Shea Moisture is a company that started in Harlem, New York in 1991. Its origins reach across the ocean to the continent of Africa to the country of Sierra Leone. The founder Richelieu Dennis after leaving the country because of the civil war started the company using recipes that had been passed down from his grandmother. Shea Moisture provides products for personal care using all natural often organic ingredients including its signature shea butter. The new recipes are made by his sister who still reaches back to their grandmothers recipes as the base for what she creates. Shea Moisture has a lengthy list of products to include many shampoos and conditioners all the way to bubble bath and soaps. Shea moisture has done a great job for the most part with it's advertising efforts. You can find ads for Shea Moisture in many magazines these days. They may be advertising for the hair products specifically or their body care or both. These days they seem to be doing a lot of inclusive ads to show their versatility. In the May 2018 edition of Marie Claire the first page after the cover opens with the an extensive ad from Shea Moisture which reads Beauty Unites The World. The first thing that stands out about this particular ad is the face of Shea Moisture is a black female with natural hair. Marie Claire magazine has not been much different from many magazines in its readership. And looking through the magazine you would not expect that Shea Moisture would be how they chose to start an issue. Marie Claire appears to be focusing on what they call Global Beauty in opposition to what has been considered for a long time main stream. Shea Moisture has a base of black women that have supported them. They continue to focus on that community but have been attempting to draw in new customers that don't necessarily look like their faithful base. In trying to expand their customer base they ran into trouble with a hair care ad for television that included one too many white women in the opinion of their faithful followers.

========================================

_WORK ORDER_. According to the reading text about Shea Moisture, what words does the company's ad in the May 2018 edition of Marie Claire read?

_INFORMATION SHOWN_.
========================================

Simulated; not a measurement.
{"formula": "Ca10Ge16B6O51", "space_group": "Pba2", "property": "relaxed structure and ground state", "method": {"name": "rev-vdW-DF2", "program": "VASP 6.6.1", "in_general": "The crystal is relaxed with density functional theory in VASP, a plane-wave PAW code, using rev-vdW-DF2, a nonlocal van der Waals functional, with spin. DFT starts from a learned potential's guess (PET-MAD or PET-OMat) where that lies near the starting structure, and from the starting structure too where the guess goes far. A few collinear magnetic orders are tried wherever a moment survives, and the relaxation keeps the starting symmetry unless such an order lowers it. All this is at 0 K, for perfectly ordered crystals, without zero-point energy, spin–orbit coupling or a Hubbard U. VASP gives the energies, forces and stresses, and our own optimiser moves the atoms and the cell, with the stress corrected for the finite cutoff."}, "structure": {"cell": {"a": 15.173, "b": 26.469, "c": 4.744}, "sites": [["Ca", "4c", 0.0067, 0.099, -0.001], ["Ca", "4c", 0.1155, 0.7957, 0.0127], ["Ca", "4c", 0.1384, 0.6465, 1], ["Ca", "4c", 0.1469, 0.2234, 0.0137], ["Ca", "4c", 0.2444, 0.9243, 0.0318], ["Ge", "4c", 0.0086, 0.7154, 0.5134], ["Ge", "4c", 0.0412, 0.4226, 0.5208], ["Ge", "4c", 0.081, 0.3465, 0.0211], ["Ge", "4c", 0.1071, 0.9942, 0.5126], ["Ge", "4c", 0.1467, 0.5253, 0.5171], ["Ge", "4c", 0.189, 0.1296, 0.5202], ["Ge", "4c", 0.2154, 0.0494, 0.0196], ["Ge", "4c", 0.2151, 0.3231, 0.5257], ["B", "4c", 0.02, 0.1782, 0.4806], ["B", "4c", 0.1231, 0.8811, 0.4899], ["B", "4c", 0.2002, 0.723, 0.5529], ["O", "2a", 0, 0, 0.6843], ["O", "4c", 0.0009, 0.3822, 0.7902], ["O", "4c", 0.0056, 0.2284, 0.3218], ["O", "4c", 0.0179, 0.6674, 0.2562], ["O", "4c", 0.0252, 0.1813, 0.7738], ["O", "4c", 0.0491, 0.8542, 0.3598], ["O", "4c", 0.0565, 0.5557, 0.3475], ["O", "4c", 0.0693, 0.2886, 0.7875], ["O", "4c", 0.1037, 0.1588, 0.3292], ["O", "4c", 0.1062, 0.4702, 0.6917], ["O", "4c", 0.113, 0.4013, 0.2504], ["O", "4c", 0.1105, 0.7185, 0.7011], ["O", "4c", 0.1105, 0.0417, 0.2484], ["O", "4c", 0.1158, 0.9347, 0.3414], ["O", "4c", 0.1286, 0.8821, 0.7829], ["O", "4c", 0.1436, 0.0912, 0.7884], ["O", "4c", 0.1469, 0.301, 0.252], ["O", "4c", 0.1771, 0.3649, 0.7893], ["O", "4c", 0.1855, 0.9932, 0.7899], ["O", "4c", 0.1866, 0.5662, 0.7857], ["O", "4c", 0.2003, 0.7226, 0.2616], ["O", "4c", 0.2027, 0.8573, 0.3383], ["O", "4c", 0.2215, 0.5038, 0.2524], ["O", "4c", 0.2384, 0.77, 0.7019], ["O", "4c", 0.244, 0.6035, 0.2523], ["O", "4c", 0.2479, 0.1786, 0.699]], "relaxed_in": "rev-vdW-DF2", "starting_structure": "a measured one from the Crystallography Open Database", "before_relaxation": {"space_group": "Pba2", "cell": {"a": 15.119, "b": 26.338, "c": 4.714}, "sites": [["Ca", "4c", 0.0071, 0.0986, 0], ["Ca", "4c", 0.1161, 0.7956, 0.0095], ["Ca", "4c", 0.138, 0.6457, 0.9988], ["Ca", "4c", 0.1468, 0.2235, 0.0119], ["Ca", "4c", 0.2459, 0.9247, 0.0261], ["Ge", "4c", 0.0088, 0.7155, 0.5107], ["Ge", "4c", 0.0412, 0.4223, 0.517], ["Ge", "4c", 0.0807, 0.3461, 0.018], ["Ge", "4c", 0.1074, 0.9942, 0.511], ["Ge", "4c", 0.147, 0.5252, 0.5138], ["Ge", "4c", 0.1885, 0.1293, 0.5162], ["Ge", "4c", 0.2154, 0.0493, 0.0168], ["Ge", "4c", 0.2147, 0.3232, 0.5212], ["B", "4c", 0.0198, 0.1785, 0.4807], ["B", "4c", 0.1249, 0.8808, 0.4898], ["B", "4c", 0.2007, 0.7227, 0.5388], ["O", "2a", 0, 0, 0.6728], ["O", "4c", 0.0018, 0.3822, 0.7872], ["O", "4c", 0.0064, 0.2285, 0.3211], ["O", "4c", 0.0176, 0.6677, 0.2529], ["O", "4c", 0.0253, 0.1812, 0.7718], ["O", "4c", 0.0499, 0.854, 0.3587], ["O", "4c", 0.057, 0.5561, 0.3537], ["O", "4c", 0.0675, 0.2891, 0.7823], ["O", "4c", 0.1031, 0.158, 0.3273], ["O", "4c", 0.1071, 0.47, 0.6805], ["O", "4c", 0.1112, 0.4007, 0.2461], ["O", "4c", 0.1114, 0.7183, 0.6914], ["O", "4c", 0.1118, 0.0413, 0.2458], ["O", "4c", 0.1161, 0.9351, 0.3399], ["O", "4c", 0.1291, 0.8822, 0.7827], ["O", "4c", 0.1448, 0.0909, 0.7845], ["O", "4c", 0.1466, 0.3016, 0.2507], ["O", "4c", 0.1763, 0.3639, 0.7859], ["O", "4c", 0.1844, 0.9942, 0.7861], ["O", "4c", 0.1877, 0.5651, 0.7825], ["O", "4c", 0.2009, 0.7224, 0.2555], ["O", "4c", 0.2032, 0.8576, 0.3379], ["O", "4c", 0.2208, 0.5046, 0.2487], ["O", "4c", 0.2399, 0.7699, 0.6934], ["O", "4c", 0.2451, 0.6028, 0.2493], ["O", "4c", 0.2478, 0.1779, 0.6922]]}}, "values": {"volume_Å3_per_atom": 11.48, "density_g_per_cm3": 4.26, "formation_energy_eV_per_atom": -2.366, "band_gap_eV": 2.96, "least_direct_gap_eV": 3.02, "magnetic_order": "none"}, "measured": ["The calculation began from the structure of COD 4326211 (Inorganic Chemistry, 2011, doi:10.1021/ic2008254)."], "notes_on_the_results": {"notes": ["Relaxed Ca₁₀Ge₁₆B₆O₅₁: space group Pba2, 166 atoms in the primitive cell, 11.48 Å³ per atom, 4.26 g/cm³", "Neighbours: Ca1 has 8 O (7 at 2.28 to 2.67 and 1 at 3.02 Å) [1 more O at 3.38 Å]. Ca2 has 8 O at 2.44 to 2.61 Å. Ca3 has 7 O at 2.26 to 2.55 Å [1 more O at 3.17 Å]. Ca4 has 8 O at 2.35 to 2.60 Å. Ca5 has 8 O (7 at 2.28 to 2.48 and 1 at 3.04 Å). Ge1, Ge2, Ge4, Ge5, Ge6 and Ge8 have 4 O at 1.76 to 1.82 Å [GeO₄ tetrahedron, angles 102 to 123°]. Ge3 and Ge7 have 6 O at 1.88 to 1.94 Å [GeO₆ octahedron, angles 83 to 97°]. B1, B2 and B3 have 4 O at 1.38 to 1.59 Å. O1 has 2 Ge at 1.82 Å (127° apart) and 2 Ca at 3.02 Å. O2, O4, O8, O11, O13, O16, O17, O18, O19, O20, O23 and O25 have 2 Ge at 1.76 to 1.94 Å (119 to 125° apart) and 1 Ca at 2.26 to 2.49 Å. O3, O12, O14, O22, O24 and O26 have 1 B at 1.54 to 1.59 Å, 1 Ge at 1.76 to 1.79 Å (B–O–Ge 120 to 126°) and 2 Ca at 2.38 to 2.62 Å. O5, O15 and O21 have 1 B at 1.38 to 1.40 Å and 3 Ca at 2.35 to 2.61 Å. O6 has 2 B at 1.46 and 1.47 Å (132° apart) and 2 Ca at 2.28 and 2.47 Å. O7 has 2 Ge at 1.78 and 1.79 Å (125° apart). O9 has 1 B at 1.55 Å, 1 Ge at 1.76 Å (B–O–Ge 121°) and 2 Ca at 2.37 and 2.67 Å. O10 has 2 Ge at 1.79 Å (124° apart) and 1 Ca at 3.04 Å. The shortest Ca–B distance is 3.07 Å, Ge–Ge 3.15 Å, Ca–Ge 3.33 Å and Ca–Ca 3.35 Å.", "Formation energy: −2.366 eV per atom, from fcc Ca (space group Fm-3m), Ge (space group Fd-3m), α-rhombohedral B (space group R-3m) and O₂ molecules.", "Magnetism: no moments survive from a start with parallel spins.", "Band gap (rev-vdW-DF2): 2.96 eV, indirect, from the zone-boundary point k = (0, 0, 0.5) to Γ. The least direct gap is 3.02 eV, at Γ. Here k is in the reciprocal axes of the conventional cell."]}, "run_times": {"this_calculation": ["The learned potential PET-MAD, first guess at the structure, which DFT may not use (166 atoms): 63 s on 4 vCPUs (Intel Xeon).", "VASP, rev-vdW-DF2 single point, 2 runs (166 atoms): 98 min (4 k-points, spin-polarised, light settings) and 3.0 h (12 k-points) on 32 vCPUs.", "The learned potential PET-OMat, finite-difference Hessian to precondition DFT's relaxation (166 atoms): 1.9 min on 4 vCPUs (AMD EPYC).", "VASP, rev-vdW-DF2 relaxation (166 atoms, 4 k-points, 7 steps): 9.4 h on 32 vCPUs (AMD EPYC).", "VASP, rev-vdW-DF2 single point with band energies (166 atoms, 8 k-points, bands at 50 k-points): 8.3 h on 32 vCPUs (AMD EPYC).", "Together these used 714 vCPU-hours."]}}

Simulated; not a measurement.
{"formula": "BaSrPb2Br8", "space_group": "Pmmm", "property": "relaxed structure and formation energy", "method": {"name": "r²SCAN+rVV10", "program": "dft"}, "notes": ["A learned potential took the relaxation's first steps, and DFT finished it. No distortion of lower symmetry was looked for, except any that an order of spins or orbitals brings, so the crystal may be unstable against one.", "The values with spin–orbit coupling rest on a further run, with no atom moved. All the others leave it out. In our tests on four compounds of Pb, formation energies lay 0.12 eV per atom below measured enthalpies on average without the coupling, and 0.03 below with it.", "The hull is built from a list of measured and predicted phases of these elements, in the same method. Most of those were relaxed by a learned potential and then loosely by DFT, which in a few left the potential's cell as it was.", "Without spin–orbit coupling, which lowers free atoms of Tl, Pb, Bi and Po, the cohesive energy is too high.", "A label such as Br1 counts that element's sites, in the structure's order.", "The formation energy is relative to bcc Ba, fcc Sr (ferromagnetic in r²SCAN+rVV10, unlike the real metal; the moments lower that metal by about 8 meV per Sr atom), fcc Pb and solid Br₂.", "Our list of phases has no other structure of this formula, so none was compared.", "Without spin–orbit coupling, the gap in r²SCAN+rVV10 of a halide of Tl or Pb is typically about 10% too narrow.", "With spin–orbit coupling a gap in r²SCAN+rVV10 is usually too narrow, so it needn't be nearer the real one than the gap without."], "caution": "Some of these results are doubtful; see the notes after them.", "structure": {"cell": {"a": 5.253, "b": 7.417, "c": 10.442}, "sites": [["Ba", "1a", 0, 0, 0], ["Sr", "1c", 0, 0, 0.5], ["Pb", "2t", 0.5, 0.5, 0.2548], ["Br", "2o", 0.5, 0.2612, 0], ["Br", "2p", 0.5, 0.2488, 0.5], ["Br", "4u", 0, 0.256, 0.2575]], "relaxed_in": "r²SCAN+rVV10", "before_relaxation": {"source": "a calculated one from the Alexandria database", "space_group": "P2/m", "cell": {"a": 7.037, "b": 9.488, "c": 7.294, "beta": 90.56}, "sites": [["Ba", "1a", 0, 0, 0], ["Sr", "1b", 0, 0.5, 0], ["Pb", "2l", 0.5, 0.2553, 0.5], ["Br", "2m", 0.272, 0, 0.6428], ["Br", "2n", 0.2645, 0.5, 0.6587], ["Br", "4o", 0.2441, 0.2619, 0.1589]]}}, "values": {"formation_energy_eV_per_atom": -1.733, "energy_above_hull_meV_per_atom": 41, "cohesive_energy_eV_per_atom": 3.59, "band_gap_eV": 2.98, "gap_is_direct": false, "least_direct_gap_eV": 3.05, "density_g_per_cm3": 5.22, "volume_Å3_per_atom": 33.9, "magnetic_order": "none", "formation_energy_with_spin_orbit_eV_per_atom": -1.68, "band_gap_with_spin_orbit_eV": 2.56, "least_direct_gap_with_spin_orbit_eV": 2.6, "dimensions_of_bonding": 3, "is_polar": false, "nearest_neighbours_Å": {"Sr–Br": 3.16, "Pb–Br": 3.17, "Ba–Br": 3.26}, "neighbours": {"Ba": "8 Br (4 at 3.26 and 4 at 3.29 Å) [BaBr₈ cube]", "Sr": "8 Br (4 at 3.16 and 4 at 3.21 Å) [SrBr₈ cube]", "Pb": "8 Br (2 at 3.17, 4 at 3.19 and 2 at 3.20 Å) [PbBr₈ cube]", "Br1": "2 Pb at 3.20 Å and 2 Ba at 3.26 Å", "Br2": "2 Pb at 3.17 Å and 2 Sr at 3.21 Å", "Br3": "1 Sr at 3.16 Å, 2 Pb at 3.19 Å and 1 Ba at 3.29 Å"}, "lowest_mixture_of_other_formulas": [{"formula": "PbBr2", "space_group": "Pnma", "share_of_atoms": 0.5, "formation_energy_eV_per_atom": -1.055, "structure_is_from": "the Materials Project"}, {"formula": "Ba2SrBr6", "space_group": "P-62m", "share_of_atoms": 0.375, "formation_energy_eV_per_atom": -2.517, "structure_is_by_analogy": true}, {"formula": "SrBr2", "space_group": "P4/n", "share_of_atoms": 0.125, "formation_energy_eV_per_atom": -2.424, "structure_is_from": "the Materials Project"}], "energy_above_that_mixture_meV_per_atom": 41}, "notes_on_the_results": {"notes": ["The crystal's relaxation moved far from the starting structure.", "The crystal's relaxation began in space group P2/m with 12 atoms in the primitive cell, and ended within 0.03 Å of the higher symmetry of space group Pmmm.", "Through its 8 Br, Ba shares edges with 2 Ba, 2 Sr and 8 Pb. Through its 8 Br, Sr shares edges with 2 Ba, 2 Sr and 8 Pb. Through its 8 Br, Pb shares edges with 4 Ba, 4 Sr and 4 Pb.", "No moments survive from a start with parallel spins.", "The band gap is indirect, from the zone-boundary point k = (0.5, 0, 0) to the zone-boundary point k = (0, 0.5, 0). The least direct gap lies at the zone-boundary point k = (0, 0.5, 0). Here k is in the reciprocal axes of the conventional cell."], "on_the_method": {"known_error": "On compounds with a large volume per atom in our tests, it missed measured formation enthalpies by 0.06 eV per atom and volumes by 1.7% on average. Its competing phases and elements may have used any of our builds. Put on one zero, their energies agreed within 0.13 meV per atom in nine of ten, but about one magnetic run in fifty ended in another state."}}, "run_times": {"relaxation_and_ground_state": ["The learned potential PET-MAD, first guess at the structure, which DFT may not use (12 atoms): 15 s on 4 vCPUs (AMD EPYC).", "r²SCAN+rVV10 single point, 2 runs (12 atoms): 11 s (16 k-points) and 24 s (24 k-points, spin-polarised) on 4 vCPUs (Intel Xeon).", "r²SCAN+rVV10 relaxation, 3 runs (12 atoms): from 10 s (24 k-points, 3 steps) to 23 s (24 k-points, 13 steps) on 16 vCPUs (Intel Xeon), summing to 48 s.", "r²SCAN+rVV10 single point with band energies, 2 runs (12 atoms, 24 k-points): 9 s (bands at 38 k-points) and 18 s (bands at 68 k-points) on 16 vCPUs (Intel Xeon).", "r²SCAN+rVV10+SOC single point with band energies, 2 runs (12 atoms, 16 k-points): 23 s (bands at 12 k-points) and 27 s (with a search for the band edges over many further k-points) on 16 vCPUs (Intel Xeon).", "Together these used 37 vCPU-minutes."]}}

========================================

_SOLUTION_. Beauty Unites The World